Reputation: 18875
I am trying to use regex to match a file name and extract only a portion of the file name. My file names have this pattern: galax_report_for_Sample11_8757.xls
, and I want to extract the string Sample11
in this case. I have tried the following regex, but it does not work for me, could someone help with the correct regex?

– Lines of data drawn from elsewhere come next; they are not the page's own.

formula	symmetry	system	functional	remark	CBM depth below vacuum [eV]
CsK2AsO4	I-42m	(100) surface, 9.6 Å film	DFT (PBEsol)	-	2.26
(11-20) Sr2ScBiO6 surface	R-3	8.7 Å thick layer	r2SCAN meta-GGA	-	4.62
(010) BeHgS2 surface	Pmn2_1	7.6 Å thick layer	TM	-	3.84
Y2Ge3N4O3	-	(100)-oriented film, thickness ≈ 8 Å, indices referred to the ordered cell	MS-B86bl	-	3.50
Hf2SnS5Se	-	v_Hf (q = 0) defect (next to 6 S) in a sheet, supercell of 27 atoms	r2SCAN meta-GGA	doubtful	5.14
CuSO4	P2_1/m	two-dimensional (2D) nanosheet, 3 ML	r²SCAN+D4	not the ground state	6.60
ordered W0.5Mo0.5SSe	P2/m	two-dimensional (2D) nanosheet, 2 ML	HISS+SOC	-	3.52
CaCdI4	C2/m	two-dimensional (2D) nanosheet, 2 ML	DFT-LDA	-	4.45
SrScSn	P4/nmm	(100) surface, 9.5 Å film	HSE06 hybrid DFT	-	2.88
AgAlO2	Pna21	(100) surface, 13.4 Å film	HSE06 hybrid DFT	-	4.16
(100) SrIn2I4 surface	C2/m	12.2 Å thick layer	DFT (PBEsol)	-	3.26
(100) BaCdAsF surface	P4/nmm	10.9 Å thick layer	WC	-	2.47
(11-20) ordered In0.25Al0.75As0.5Sb0.5 surface	P3m1	6.4 Å thick layer	optB88-vdW	-	4.56
(100) BaAl2S4 surface	P4/nbm	15.3 Å thick layer	r2SCAN meta-GGA	-	2.49
CaMgSb2	Pmmn	(100) surface, 8.7 Å film	r2SCAN meta-GGA	-	3.64
TlOCl	Pmmn	sheet, 1 layer	HSE06+D3	-	6.11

Calculated properties

Within PBEsol, TaVO4 (space group #47) is found to have a calculated E_gap of 0.00 eV.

First-principles data

formula  symmetry  theory  result
C₄H₅N₃I₂  P1̄  r2SCAN+rVV10  electrons per atom (filled shells, C 2p) 2.8; band centre from the valence band top (filled shells, C 2p) -4.90 eV; electrons per atom (filled shells, H 1s) 0.7; band centre from the valence band top (filled shells, H 1s) -5.23 eV; electrons per atom (filled shells, N 2p) 3.1; band centre from the valence band top (filled shells, N 2p) -4.65 eV
Ga₂Ag₁₀Ba  Fmmm  r²SCAN  electrons per atom (filled shells, Ga 4p) 2.7; band centre from the Fermi level (filled shells, Ga 4p) -3.41 eV
RhCoTi₄  P4/mmm  r²SCAN  electrons per atom (filled shells, Ti 3d) 2.9; band centre from the Fermi level (filled shells, Ti 3d) -1.54 eV; electrons per atom (filled shells, Co 3d) 7.8; band centre from the Fermi level (filled shells, Co 3d) -2.37 eV; electrons per atom (filled shells, Rh 4d) 8.3; band centre from the Fermi level (filled shells, Rh 4d) -3.41 eV
MoSn₂Ba₃O₉  C2/m  r2SCAN+U  electrons per atom (filled shells, Ba 5p) 5.9; band centre from the valence band top (filled shells, Ba 5p) -11.72 eV; electrons per atom (filled shells, Sn 5s) 0.6; band centre from the valence band top (filled shells, Sn 5s) -8.06 eV; electrons per atom (filled shells, Sn 5p) 0.9; band centre from the valence band top (filled shells, Sn 5p) -5.36 eV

name=galax_report_for_Sample11_8757.xls
sampleName=$([[ "$name" =~ ^[^_]+_([^_]+) ]] && echo ${BASH_REMATCH[2]})
edit:
just found this works for me:
sampleName=$([[ "$name" =~ ^[^_]+_([^_]+)_([^_]+)_([^_]+) ]] && echo ${BASH_REMATCH[3]})
Upvotes: 0
Views: 65
Reputation: 437373
In a simple case like this, where you essentially have just a list of values separated by a single instance of a separator character each, consider using cut
to extract the field of interest:
sampleName=$(echo 'galax_report_for_Sample11_8757.xls' | cut -d _ -f 4)
If you're using bash
or zsh
or ksh
, you can make it a little more efficient:
sampleName=$(cut -d _ -f 4 <<< 'galax_report_for_Sample11_8757.xls')
Upvotes: 2
Reputation: 208455
Here is a slightly shorter alternative to the approach you used:
sampleName=$([[ "$name" =~ ^([^_]+_){3}([^_]+) ]] && echo ${BASH_REMATCH[2]})
Upvotes: 1